The Humanity Bureau (2017) DVD Review

For quite a few years now generally the films of Nicolas Cage have been made direct to DVD or given a very limited release. That does not necessarily mean that these films are worse than the films that do get general release. Consider the Ghost Rider films, the dreadful Hollywood remake of The Wicker Man (2006), the National Treasure films or Knowing (2009). These are all duds, either critically or at the box-office with a very big fantasy element, making Cage something of a fantasy star as well as an action and indie star. The Humanity Bureau (2017) is such a film that saw a very limited release but actually defies its limited release pretensions.

It is a dystopian post-apocalypse action drama that has something of a moody undertone. Now in his mid-50s, Cage is still able to play the quirky romantic hero. Set in about 2030, here he plays the worn out Noah Cross, a relocation enforcer who assess and audits people’s lives before they are deported to a resettlement location called ‘New Eden’. The world and the United States has a water and food shortage following a devastating war. Anyone who refuses to come quietly he must use tough measures to ensure that they comply, even if on occasions that means armed response.

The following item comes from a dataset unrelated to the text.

Estimates for ideal, clean interfaces

With surrogate r²SCAN+rVV10, we obtain for the hexagonal Ti2GaC(0001)/cubic SrF2(111) interface (remark: this method failed a lab check: work of separation) a work of interfacial separation of 0.94 J/m². With surrogate r²SCAN+rVV10, we obtain for the tetragonal MnPd(110)/cubic C(100) interface (remark: this method failed a lab check: work of separation) a work of interfacial separation of 4 J/m². With surrogate r²SCAN+rVV10, we obtain for the cubic LaMg(110)/tetragonal CoPt(001) interface a work of interfacial separation of 3.81 J/m². With surrogate r²SCAN+rVV10, we obtain for the bcc K(110)/TiSi2(010) [Cmcm] interface a work of interfacial separation of 1.11 J/m². Calculations on the tetragonal Cu2HgSiTe4(001)/zinc-blende ZnTe(100) interface with surrogate r²SCAN+rVV10 yield a work of interfacial separation of 0.8 J/m². With surrogate r²SCAN+rVV10, we obtain for the hexagonal NbSi2(10-10)/L12 Ni3Si(100) interface a work of interfacial separation of 4.81 J/m². With surrogate r²SCAN+rVV10, we obtain for the rhombohedral Y2C(0001)/hcp Os(0001) interface a work of interfacial separation of 3.8 J/m². Calculations on the cubic Ir(111)/tetragonal Pd4S(100) interface with surrogate r²SCAN+rVV10 yield a work of interfacial separation of 3.75 J/m². Calculations on Pm-3m BaSnO3(110) on I-42d CuInSe2(103) with surrogate r²SCAN+rVV10 yield a work of interfacial separation of 1 J/m². With surrogate r²SCAN+rVV10, we obtain for the tetragonal TiAl3(101)/cubic ZrC(100) interface a work of interfacial separation of 2.4 J/m². With surrogate r²SCAN+rVV10, we obtain for the rhombohedral AlF3(10-14)/cubic SrF2(110) interface a work of interfacial separation of 0.58 J/m². Calculations on the orthorhombic Cr3C2(001)/tetragonal V8N(110) interface with surrogate r²SCAN+rVV10 yield a work of interfacial separation of 5.16 J/m².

Kross shares some doubts he has with his ‘friend’ and boss, Adam Westinghouse (Hugh Dillon), who ideologically follows orders unquestioningly. Kross suspects that New Eden is not as he has been led to believe but and is in fact an extermination facility. He learns through a secret contact that his worst fears are realised. His next assignment is to a woman who lives alone with her 11-year-old son in a home in a dustbowl. They are Rachel and Lukas Weller. Once he has audited them, Kross confirms that they are to be evacuated the next day. She protests saying that Lukas has a concert recital at school. Instead he returns the next day to help her escape, warning her that it will be deadly for her to stay and dangerous to go on the run and make their way to Canada. Naturally Westinghouse is on their trail.

It would not be unfair to state that there are a lot of politics at play in this film. The plot never really explains what happened, only that there was a nuclear disaster, the United States is largely a police state and millions of people have been killed. Some of the most important commodities are water and fresh food, but for those in the city such as Kross they have water readily available while he even has an original Monet hanging on his wall at home. The film is Canadian and there are plenty of pointed criticisms towards Trump’s America, or at least a vision of how Trump’s America could turn out: there is a large wall around the whole of the USA, environmental disaster, control, camps and extermination. Far from being the land of the free. Canada, meanwhile, seems like some Shangri-La that is difficult to get to and where the protagonists dream of escape. In that context it is an interesting film despite the heavy villain resembling Mark Strong in Dillon’s Westinghouse, while Cage avoids some of the heavy handed performances he has become known for of late. There are no extras on the disc other than a trailer.